Please tell me I am right <GRIN> cause it's starting to make sense

Almost. Multiply the peak-to-peak sine wave voltage by 0.35 instead.

If you want to Multiply by 0.7 volts, then you have to use zero-to-peak voltage from your scope. This is not easy to find the zero point so peak-to-peak is typically used.

 

Hello

I made a 2 tone audio generator with variable output, it works well. I wanted to measure the output of the audio generator so I connected it to a oscilloscope I got a 2 volt peak to peak reading. I then connected it to my digital meter and the voltage was different?? I assumed the correct voltage would be 1 volt with 2 volts peak to peak on the oscilloscope??
All this brought up the big question do I use the AC mode or the DC mode on the digital meter or the oscilloscope for that matter?

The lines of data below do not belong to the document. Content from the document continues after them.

Computed values

We ran DFT-r2SCAN on BaCu₂Ga₃ (P6/mmm) and found that its states at the Fermi level per eV per atom of its element (Ba 5d) is 0.38, its states at the Fermi level per eV per atom of its element (Cu 3d) is 0.098, its states at the Fermi level per eV per atom of its element (Ga 4s) is 0.054 and its states at the Fermi level per eV per atom of its element (Ga 4p) is 0.35. We ran DFT-r2SCAN on ZrTaIr6 (P4/mmm) and found that its states at the Fermi level per eV per atom of its element (Zr 4d) is 0.14, its states at the Fermi level per eV per atom of its element (Ta 5d) is 0.20 and its states at the Fermi level per eV per atom of its element (Ir 5d) is 0.45. When ordered Hf₀.₈Ti₀.₂Rh (P4/mmm) is calculated with DFT-r2SCAN, the states at the Fermi level per eV per atom of its element (Hf 5d) is 0.74, the states at the Fermi level per eV per atom of its element (Ti 3d) is 1.34 and the states at the Fermi level per eV per atom of its element (Rh 4d) is 0.67. We ran r2SCAN+rVV10 on CaLa2As3 (P-3m1) and found that its states at the Fermi level per eV per atom of its element (Ca 3d) is 0.34, its states at the Fermi level per eV per atom of its element (La 5d) is 0.22, its states at the Fermi level per eV per atom of its element (La 4f) is 0.18, its states at the Fermi level per eV per atom of its element (As 4s) is 0.004 and its states at the Fermi level per eV per atom of its element (As 4p) is 1.36.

Simulation summary

| compound | space group | system | theory | result |
|---|---|---|---|---|
| tetragonal Ta2SiC | P4/mmm | - | TPSS | near-Fermi-level density of states (DOS, window half-width ≈ 0.4 eV) 0.458 states/eV per atom |
| Pt4GeSi3 | Pmc21 | neutral Si-on-Ge antisite, 32-atom cell | r2SCAN | near-Fermi-level density of states (DOS, window half-width ≈ 0.4 eV) 0.244 states/eV per atom |
| rhombohedral TiNbCN | R3m | - | rev-vdW-DF2 | near-Fermi-level density of states (DOS, window half-width ≈ 0.4 eV) 0.349 states/eV per atom |
| A15 triniobium aluminide | - | In(Al), 1 in 8 | PBE | near-Fermi-level density of states (DOS, window half-width ≈ 0.4 eV) 1.253 states/eV per atom |
| trigonal Ta2AgCu3 | P3m1 | - | r2SCAN | near-Fermi-level density of states (DOS, window half-width ≈ 0.4 eV) 0.543 states/eV per atom |
| orthorhombic RhAg3 | Cmmm | - | revTPSS | near-Fermi-level density of states (DOS, window half-width ≈ 0.4 eV) 0.665 states/eV per atom |
| tetragonal Fe2Co3Ni3 | P-4m2 | - | optB88-vdW | near-Fermi-level density of states (DOS, window half-width ≈ 0.4 eV) 0.896 states/eV per atom; spin polarisation near the Fermi level -38.48 %; largest on-site spin moment 2.619 Bohr magnetons |
| monoclinic Ti8Si7Ge | P2/m | Ge(Si)⁰ (site 2 of 5), 32-atom cell | PBE | near-Fermi-level density of states (DOS, window half-width ≈ 0.4 eV) 0.623 states/eV per atom |
| tetragonal aluminium | I4/mmm | Si(Al), 1 in 36 | r2SCAN | near-Fermi-level density of states (DOS, window half-width ≈ 0.4 eV) 0.353 states/eV per atom |
| orthorhombic HfZrTi2N4 | Pmmm | v(Hf)⁰, 32-atom cell | PBE | near-Fermi-level density of states (DOS, window half-width ≈ 0.4 eV) 0.395 states/eV per atom |
| monoclinic Pt2GeSi | P21/m | As(Ge), 25% As | PBEsol | near-Fermi-level density of states (DOS, window half-width ≈ 0.4 eV) 0.324 states/eV per atom |
| Ti2TaPd3Ge3 | Amm2 | - | r2SCAN | near-Fermi-level density of states (DOS, window half-width ≈ 0.4 eV) 0.524 states/eV per atom |
| rhombohedral Ti2CN | R-3m | N(C)⁰, 28-atom cell | r2SCAN | near-Fermi-level density of states (DOS, window half-width ≈ 0.4 eV) 0.313 states/eV per atom |
| SnSi3Ge4 | P3m1 | Mn substituting for Si (next to 3 Ge and 1 Si), 1 in 12 | LDA | near-Fermi-level density of states (DOS, window half-width ≈ 0.4 eV) 0.139 states/eV per atom; spin polarisation near the Fermi level 21.49 %; net magnetic moment of the simulation cell (spin only) 3.371 Bohr magnetons; largest on-site spin moment 3.614 Bohr magnetons |
| HfPtSe2Te2 | - | sheet | PBEsol | near-Fermi-level density of states (DOS, window half-width ≈ 0.4 eV) 0.257 states/eV per atom |
| Pt2In3Sn | R3m | Ag substituting for In (site 1 of 3), 16.7% Ag | PBEsol | near-Fermi-level density of states (DOS, window half-width ≈ 0.4 eV) 0.360 states/eV per atom |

Simulation summary

compound, symmetry, system, functional, remark, surface energy [J/m²]
Mg2PdF6, P42/mnm, (210) slab, DFT (r2SCAN), may be polar, 0.81
ScTaC, F-43m, (211) slab, DFT (r2SCAN), -, 2.26
Cu2Hg2CdBe3Al2Te10, C2, (150) slab, r2SCAN+rVV10, -, 0.48
ZnBe4Se5, I-4, (120) slab, DFT (r2SCAN), -, 0.52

Sometimes You think you know but you don't

Thanks

Hi: I read a little further down in the thread. Use your DMM to measure the input for testing. The generator level should be set to 50mv when connected to the input of the amp. Then measure the output level. The amplifier gain then (In DB) would be 20 times the log of the ratio of the output to the input. For example, suppose you measure 1.5 volts RMS when the input is set to 50 mv. The gain in DB would be 1.5/.05 = 30 then take the log to the base 10 of 30 = 1.477 multiplied by 20 = 29 DB. Hope this helps.

 

Thank You everyone for all the help, was a real AHH-HA moment for me

 

OK it worked!!
So just to make sure I understand what I just learned, The peak amplitude on the oscilloscope show the maximum voltage at that moment in time, but prior and after that moment the voltage is increasing and decreasing. Were as DC is constant voltage. To make the AC voltage measurement equal to the dc voltage measurement we must multiply amplitude x 70%. Visually speaking pushing peak voltage down and squaring the sine- wave.
Please tell me I am right <GRIN> cause it's starting to make sense

I see that you are now learning the meaning of RMS, root mean square.

The RMS value of any waveform is the equivalent constant DC voltage that has the same heating effect as the random waveform. Heating effect means that we are comparing power in the two signals. That is, the waveform squared and averaged over time is the same as the DC voltage squared.

How is RMS calculated? Just as the words state - root mean square.

Square - we take the square of the signal
Mean - we take the average value. If the waveform is periodic, we can take the average value over one cycle.
Root - we take the square root of the average

When we do the math for a sine wave of amplitude A, it works out to be A divided by √2.
This applies for a sine wave. For other waveforms the conversion is different.

Note that RMS value and average value are not the same for a sine wave.